Posted to user@flink.apache.org by Zach Cox <zc...@gmail.com> on 2016/04/05 20:39:21 UTC

Checkpoint state stored in backend, and deleting old checkpoint state

Hi - I have some questions regarding Flink's checkpointing, specifically
related to storing state in the backends.
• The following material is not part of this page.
GGA-PBEsol gives LiMgAuIn (space group F-43m) (wavelength: 633, thickness: 10) a least plasma energy over polarisations of 7.12 eV, a ratio of the second-greatest to the greatest of the three principal plasma energies of 1, a width of the clear window above the lowest plasmon of 0.00 eV, a reflectance at 633 nm of 25 %, a plasmonic quality −ε1/ε2 at 633 nm of 0.00 and a lightness L* of 73. GGA-PBE gives MgPt4Al4 (space group R-3m) (wavelength: 633, thickness: 10) a least plasma energy over polarisations of 4.75 eV, a reflectance at 633 nm of 66 %, a plasmonic quality −ε1/ε2 at 633 nm of 0.86, a lightness L* of 79, a redness a* of 4 and a yellowness b* of 11. GGA-PBEsol predicts that Pd3HgCd2 (space group P4/mmm) (wavelength: 800, thickness: 10) has a least plasma energy over polarisations of 6.08 eV, a reflectance at 800 nm of 68 %, a plasmonic quality −ε1/ε2 at 800 nm of 0.81, a lightness L* of 78, a redness a* of 0.00 and a yellowness b* of 4. GGA-PBEsol gives Ca2HgN (space group P-3m1) (wavelength: 1550, thickness: 10) a least plasma energy over polarisations of 2.19 eV, a ratio of the second-greatest to the greatest of the three principal plasma energies of 1, a width of the clear window above the lowest plasmon of 0.00 eV, a reflectance at 1550 nm of 66 %, a plasmonic quality −ε1/ε2 at 1550 nm of 3.49 and a lightness L* of 62. GGA-PBEsol predicts that Sr2CaCd2 (space group I4/mmm, #139) (wavelength: 633, thickness: 10) has a least plasma energy over polarisations of 3.37 eV, a ratio of the second-greatest to the greatest of the three principal plasma energies of 1, a reflectance at 633 nm of 65 %, a plasmonic quality −ε1/ε2 at 633 nm of 1.15, a lightness L* of 78 and a redness a* of 11. GGA-PBEsol predicts that SrPd2In2 (space group P4/nmm, #129) (wavelength: 633, thickness: 10) has a least plasma energy over polarisations of 3.60 eV, a reflectance at 633 nm of 74 %, a plasmonic quality −ε1/ε2 at 633 nm of 1.35, a lightness L* of 86, a redness a* of -2 and a yellowness b* of 20. r²SCAN+rVV10 gives Na2Sr2N (space group P-3m1, #164) (wavelength: 633, thickness: 10) a least plasma energy over polarisations of 1.06 eV, a width of the clear window above the lowest plasmon of 0.00 eV, a reflectance at 633 nm of 55 %, a plasmonic quality −ε1/ε2 at 633 nm of 1.19, a lightness L* of 75 and a redness a* of 2. r²SCAN+rVV10 predicts that Lu2SnC MAX phase (wavelength: 633, thickness: 10) has a least plasma energy over polarisations of 1.47 eV, a reflectance at 633 nm of 57 %, a plasmonic quality −ε1/ε2 at 633 nm of 0.28, a lightness L* of 78, a redness a* of 1 and a yellowness b* of 5. GGA-PBEsol predicts that C54 NbSi2 (wavelength: 1550, thickness: 10) has a least plasma energy over polarisations of 3.55 eV, a reflectance at 1550 nm of 44 %, a plasmonic quality −ε1/ε2 at 1550 nm of 0.00, a lightness L* of 78, a redness a* of -1 and a yellowness b* of 2. GGA-PBEsol gives Au4Sn5 (space group R3m, #160) (wavelength: 633, thickness: 10) a least plasma energy over polarisations of 6.16 eV, a ratio of the second-greatest to the greatest of the three principal plasma energies of 1, a reflectance at 633 nm of 81 %, a plasmonic quality −ε1/ε2 at 633 nm of 1.29, a lightness L* of 92 and a redness a* of -1. r²SCAN predicts that RbBaBiBr2 (space group P4/nmm) has a least plasma energy over polarisations of 0.01 eV, a share of sunlight that a flat surface absorbs of 51 %, a plasmonic quality −ε1/ε2 at 1064 nm of 6.24, a reflectance at 1064 nm of 69 % and a contrast of the reflectance between polarisations at 1064 nm of 74 points. GGA-PBEsol predicts that SrCu2Zn (space group R-3m) (wavelength: 633, thickness: 10) has a least plasma energy over polarisations of 3.93 eV, a reflectance at 633 nm of 72 %, a plasmonic quality −ε1/ε2 at 633 nm of 1.84, a lightness L* of 84, a redness a* of 5 and a yellowness b* of 7. r²SCAN+rVV10 gives Cs2PdAu (space group P-3m1, #164) a least plasma energy over polarisations of 0.58 eV, a share of sunlight that a flat surface absorbs of 65 %, a plasmonic quality −ε1/ε2 at 1064 nm of 0.00, a reflectance at 1064 nm of 38 %, a transmittance of daylight through a film 10 nm thick of 69 % and a contrast of the reflectance between polarisations at 1064 nm of 45 points. r²SCAN+rVV10 gives Li4AgI (space group R-3m, #166) a least plasma energy over polarisations of 0.70 eV, a share of sunlight that a flat surface absorbs of 37 %, a plasmonic quality −ε1/ε2 at 1550 nm of 1.43, a reflectance at 1550 nm of 75 % and a contrast of the reflectance between polarisations at 1550 nm of 45 points. r²SCAN predicts that LiMg2Sb (space group Fm-3m, #225) has a least plasma energy over polarisations of 6.21 eV, a share of sunlight that a flat surface absorbs of 22 %, a plasmonic quality −ε1/ε2 at 250 nm of 1.75, a reflectance at 250 nm of 70 %, a transmittance of daylight through a film 10 nm thick of 36 % and a contrast of the reflectance between polarisations at 250 nm of 0 points. GGA-PBEsol predicts that LuIr2B2 (space group I4/mmm, #139) (wavelength: 633, thickness: 10) has a least plasma energy over polarisations of 4.81 eV, a ratio of the second-greatest to the greatest of the three principal plasma energies of 0.72, a reflectance at 633 nm of 42 %, a plasmonic quality −ε1/ε2 at 633 nm of 0.00, a lightness L* of 72 and a redness a* of 1. r²SCAN predicts that Li3MgPd2Ge2 (space group R-3m) has a least plasma energy over polarisations of 4.86 eV, a share of sunlight that a flat surface absorbs of 38 %, a plasmonic quality −ε1/ε2 at 633 nm of 1.14, a reflectance at 633 nm of 59 %, a transmittance of daylight through a film 10 nm thick of 64 % and a contrast of the reflectance between polarisations at 633 nm of 29 points. r²SCAN predicts that MgTaN2 (space group I4_1/amd, #141) has a least plasma energy over polarisations of 2.88 eV, a share of sunlight that a flat surface absorbs of 42 %, a transmittance of daylight through a film 200 nm thick of 4 % and a ratio of the second-greatest to the greatest of the three principal plasma energies of 1. r²SCAN+rVV10 predicts that NaTlI (space group Cmcm, #63) has a least plasma energy over polarisations of 0.02 eV, a share of sunlight that a flat surface absorbs of 49 %, a plasmonic quality −ε1/ε2 at 633 nm of 0.00, a reflectance at 633 nm of 44 %, a contrast of the reflectance between polarisations at 633 nm of 28 points and a transmittance of daylight through a film 10 nm thick of 73 %. GGA-PBEsol predicts that MgPdIn (space group F-43m, #216) (wavelength: 633, thickness: 10) has a least plasma energy over polarisations of 7.57 eV, a ratio of the second-greatest to the greatest of the three principal plasma energies of 1, a reflectance at 633 nm of 89 %, a plasmonic quality −ε1/ε2 at 633 nm of 3.85, a lightness L* of 94 and a redness a* of -8. r²SCAN+rVV10 gives Tl2Te2Br (space group Amm2, #38) a least plasma energy over polarisations of 0.07 eV, a share of sunlight that a flat surface absorbs of 43 %, a plasmonic quality −ε1/ε2 at 633 nm of 0.70, a reflectance at 633 nm of 65 % and a contrast of the reflectance between polarisations at 633 nm of 61 points. r²SCAN predicts that CaOsB (space group P4/nmm, #129) (wavelength: 1000, thickness: 10) has a least plasma energy over polarisations of 2.11 eV, a ratio of the second-greatest to the greatest of the three principal plasma energies of 1, a reflectance at 1000 nm of 68 %, a plasmonic quality −ε1/ε2 at 1000 nm of 1.37, a lightness L* of 51 and a redness a* of 3. r²SCAN gives BaZn (space group Pm-3m) a least plasma energy over polarisations of 4.95 eV, a share of sunlight that a flat surface absorbs of 35 %, a plasmonic quality −ε1/ε2 at 555 nm of 0.51, a reflectance at 555 nm of 59 %, a transmittance of daylight through a film 10 nm thick of 32 % and a contrast of the reflectance between polarisations at 555 nm of 0 points. GGA-PBEsol predicts that SrAu2Zn3 (space group P6/mmm, #191) (wavelength: 633, thickness: 10) has a least plasma energy over polarisations of 5.60 eV, a reflectance at 633 nm of 70 %, a plasmonic quality −ε1/ε2 at 633 nm of 1.01, a lightness L* of 87, a redness a* of -1 and a yellowness b* of 8.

So let's say an operator in a streaming job is building up some state. When
it receives barriers from all of its input streams, does it store *all* of
its state to the backend? I think that is what the docs [1] and paper [2]
imply, but want to make sure. In other words, if the operator contains
100MB of state, and the backend is HDFS, does the operator copy all 100MB
of state to HDFS during the checkpoint?

Following on this example, say the operator is a global window and is
storing some state for each unique key observed in the stream of messages
(e.g. userId). Assume that over time, the number of observed unique keys
grows, so the size of the state also grows (the window state is never
purged). Is the entire operator state at the time of each checkpoint stored
to the backend? So that over time, the size of the state stored for each
checkpoint to the backend grows? Or is the state stored to the backend
somehow just the state that changed in some way since the last checkpoint?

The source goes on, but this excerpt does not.